# [SOLVED] Substitution help...

• February 6th 2010, 07:48 PM
snaes
[SOLVED] Substitution help...
Hi, I just need help with taking the derivative of the substition factor. From there I can (hopefully) get the rest.

DE:
$x^3 \dfrac{dy}{dx} + x^2y+x=3e^{xy}$

Change of variable given in problem:
$z=e^{xy}$

Is this part right, usually the right side of this only has a $y$, so im not quite sure what to do. Thanks.
$\dfrac{d}{dx}[z=e^{xy}]$

$\dfrac{dz}{dx}=ye^{xy}\dfrac{dy}{dx}$
• February 6th 2010, 08:12 PM
dedust
Quote:

Originally Posted by snaes
Hi, I just need help with taking the derivative of the substition factor. From there I can (hopefully) get the rest.

DE:
$x^3 \dfrac{dy}{dx} + x^2y+x=3e^{xy}$

Change of variable given in problem:
$z=e^{xy}$

Is this part right, usually the right side of this only has a $y$, so im not quite sure what to do.

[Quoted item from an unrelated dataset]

DFT results

Within MACE-MPA-0 (machine-learned potential), Mgᵢ[0] in Cd2 Mg2 S7 Zn3 (P1, No. 1) (28-atom cell, from the pure elements) is found to have an E_form of 1.42 eV. Pᵢ[0] in Al6 B1 P7 (R3m, No. 160) (42-atom cell, from the pure elements) was studied in PET-OMat-S (machine-learned potential), where its E_form equals 0.09 eV. Within PBEsol, V_Co[0] in B1 Co2 Ru1 Zr1 (P4/mmm, No. 123) (30-atom cell, from the pure elements) is found to have an E_form of 1.11 eV. V_S[0] (site 2 of 3) in In1 S6 Ti3 (P3̄m1, No. 164) (30-atom cell, from the pure elements) was studied in vdW-DF-C09 (remark: doubtful: it includes the strain energy of another functional's geometry), where its E_form equals 2.98 eV. V_Ca[0] (11-fold site) in As2 Ca6 Ni1 (P6̄2m, No. 189) (27-atom cell, from the pure elements) was studied in PBEsol, where its E_form equals 1.34 eV. Within SevenNet-l3i5 (machine-learned potential), V_Cd[0] (next to 4 S) in Cd2 Mg1 S2 Te1 (P3m1, No. 156) (24-atom cell, from the pure elements) is found to have an E_form of 2.37 eV. Znᵢ[0] in Cd2 S3 Se3 Zn4 (P3m1, No. 156) (48-atom cell, from the pure elements) was studied in r²SCAN (remark: doubtful), where its E_form equals 2.40 eV. Ag_Sn[0] (site 1 of 2) in Ag1 Ru1 Sn4 (Fmmm, No. 69) (24-atom cell, from the pure elements) was studied in vdW-DF2 (remark: doubtful: it includes the strain energy of another functional's geometry), where its E_form equals -0.07 eV. Within HSE06, V_Bi[0] in rhombohedral double perovskite Ba₂BiTaO₆ (40-atom cell, from the pure elements) (remark: doubtful: it includes the strain energy of another functional's geometry) is found to have an E_form of 5.80 eV. Within r2SCAN+D3(BJ), V_Ag[0] (site 1 of 2) in Ag3 Ga1 Y4 (R3̄m, No. 166) (32-atom cell, from the pure elements) is found to have an E_form of 1.53 eV. V_Sb[0] (site 2 of 2) in Ga3 P1 Sb2 (P3m1, No. 156) (24-atom cell, from the pure elements) was studied in PET-OMat-S (machine-learned potential), where its E_form equals 2.28 eV. Within PBEsol, Asᵢ[0] in As3 Ga6 P2 Sb1 (Pmm2, No. 25) (24-atom cell, from the pure elements) is found to have an E_form of 2.65 eV. Ge_Si[0] in Ge3 La2 Rh4 Si1 (P4̄m2, No. 115) (40-atom cell, from the pure elements) was studied in vdW-DF3-opt2 (remark: doubtful: it includes the strain energy of another functional's geometry), where its E_form equals 0.24 eV. Within r²SCAN, V_Te[0] (next to 3 Ag and 3 Sb) in Ag1 Sb1 Te2 (P3̄m1, No. 164) (36-atom cell, from the pure elements) is found to have an E_form of -0.42 eV. Within r²SCAN, V_Na[0] (site 1 of 2) in Cl6 Mo1 Na3 (P3̄1c, No. 163) (40-atom cell, from the pure elements) (remark: doubtful: the run may have ended in a false, metastable or unconverged electronic or spin state) is found to have an E_form of 3.78 eV. V_Zn[0] in Mg2 Sb2 Zn1 (P3m1, No. 156) (45-atom cell, from the pure elements) was studied in PBEsol, where its E_form equals 0.64 eV. Hg_Zn[0] (site 3 of 4) in Cd3 Hg1 S8 Zn4 (Pm, No. 6) (32-atom cell, from the pure elements) was studied in MS0 (remark: doubtful: it includes the strain energy of another functional's geometry), where its E_form equals 1.25 eV. V_F[0] in F3 Rh1 (Fd3̄m, No. 227) (32-atom cell, F-rich) was studied in SevenNet-l3i5 (machine-learned potential), where its E_form equals 3.89 eV. Within PET-OMAD-S (machine-learned potential), V_Cd[0] (next to 4 Se) in Cd4 Mg2 S3 Se3 (P3m1, No. 156) (48-atom cell, from the pure elements) is found to have an E_form of 3.08 eV. Within PET-OMat-S (machine-learned potential), Cu_Co[0] in Co3 Cu1 Nb2 (R3̄m, No. 166) (24-atom cell, from the pure elements) is found to have an E_form of 0.41 eV. Within r2SCAN+D4+SOC, Cd_Hg[0] in Cd5 Hg1 S3 Se3 (P3m1, No. 156) (48-atom cell, from the pure elements) (remark: doubtful: it includes the strain energy of another functional's geometry) is found to have an E_form of -0.98 eV. Within r2SCAN+SOC, Vac_V[0] (site 3 of 7) in Pd3 V13 (Amm2, No. 38) (32-atom cell, Pd-rich) (remark: doubtful: it includes the strain energy of another functional's geometry) is found to have an E_form of 2.84 eV. Within LDA, Cuᵢ[0] in Ca1 Cu2 Zn2 (I4/mmm, No. 139) (25-atom cell, from the pure elements) (remark: doubtful: it includes the strain energy of another functional's geometry) is found to have an E_form of 0.70 eV. Within mBEEF, Zr_Sr[0] in Ag2 S5 Sr2 Zr1 (C2/m, No. 12) (30-atom cell, from the pure elements) is found to have an E_form of 2.86 eV. V_Ta[0] (site 2 of 2) in C4 Ta3 Zr1 (Pmmm, No. 47) (32-atom cell, from the pure elements) was studied in r²SCAN (remark: doubtful), where its E_form equals 4.85 eV. Hᵢ[0] in Ir1 La1 P2 Ru1 (P4/nmm, No. 129) (30-atom cell, from the pure elements) was studied in r²SCAN, where its E_form equals 0.59 eV. Ru_Al[0] (next to 5 Al, 5 Cu and 1 Ru) in Al5 Cu4 Ru1 (Cm, No. 8) (30-atom cell, from the pure elements) was studied in r²SCAN, where its E_form equals 1.75 eV. Within HSE06, Zr_Nb[0] in N5 Nb1 Ti2 Zr2 (R3m, No. 160) (40-atom cell, from the pure elements) (remark: doubtful: it includes the strain energy of another functional's geometry) is found to have an E_form of -1.72 eV. Within optB86b-vdW, Pᵢ[0] in As1 Bi2 Hf4 P1 (P3̄m1, No. 164) (32-atom cell, from the pure elements) (remark: doubtful: it includes the strain energy of another functional's geometry) is found to have an E_form of 2.32 eV. As_In[0] (site 1 of 3) in Al2 As7 In5 (I4̄m2, No. 119) (28-atom cell, from the pure elements) was studied in PET-OMat-S (machine-learned potential), where its E_form equals 1.42 eV. Within PET-OMat-S (machine-learned potential), Cd_Zn[0] in Cd1 Mg1 O4 Zn2 (P4̄2m, No. 111) (32-atom cell, from the pure elements) is found to have an E_form of 0.92 eV. Geᵢ[0] in Ge1 Hf1 Pt1 (Pnma, No. 62) (24-atom cell, from the pure elements) was studied in SCAN+rVV10 (remark: doubtful: it includes the strain energy of another functional's geometry), where its E_form equals 4.97 eV.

Thanks.
$\dfrac{d}{dx}[z=e^{xy}]$

$\dfrac{dz}{dx}=ye^{xy}\dfrac{dy}{dx}$

if $z = e^{xy}$, then $\frac{dz}{dx} = e^{xy}\left(y + x\frac{dy}{dx}\right)$
• February 6th 2010, 08:15 PM
snaes
ahh
ahh with respect to both x and y.
THANKS!
• February 6th 2010, 09:17 PM
Prove It
Quote:

Originally Posted by snaes
ahh with respect to both x and y.
THANKS!

No, not with respect to both $x$ and $y$. Only with respect to $x$. But since $y$ is a function of $x$, you have to use the chain rule.

I.e. $z = e^{xy}$

Let $u = xy$ so that $z = e^u$.

$\frac{du}{dx} = x\frac{d}{dx}(y) + y\frac{d}{dx}(x)$

$= x\frac{dy}{dx} + y$.

$\frac{dz}{du} = e^u = e^{xy}$.

So $\frac{dz}{dx} = \left(x\frac{dy}{dx} + y\right)e^{xy}$.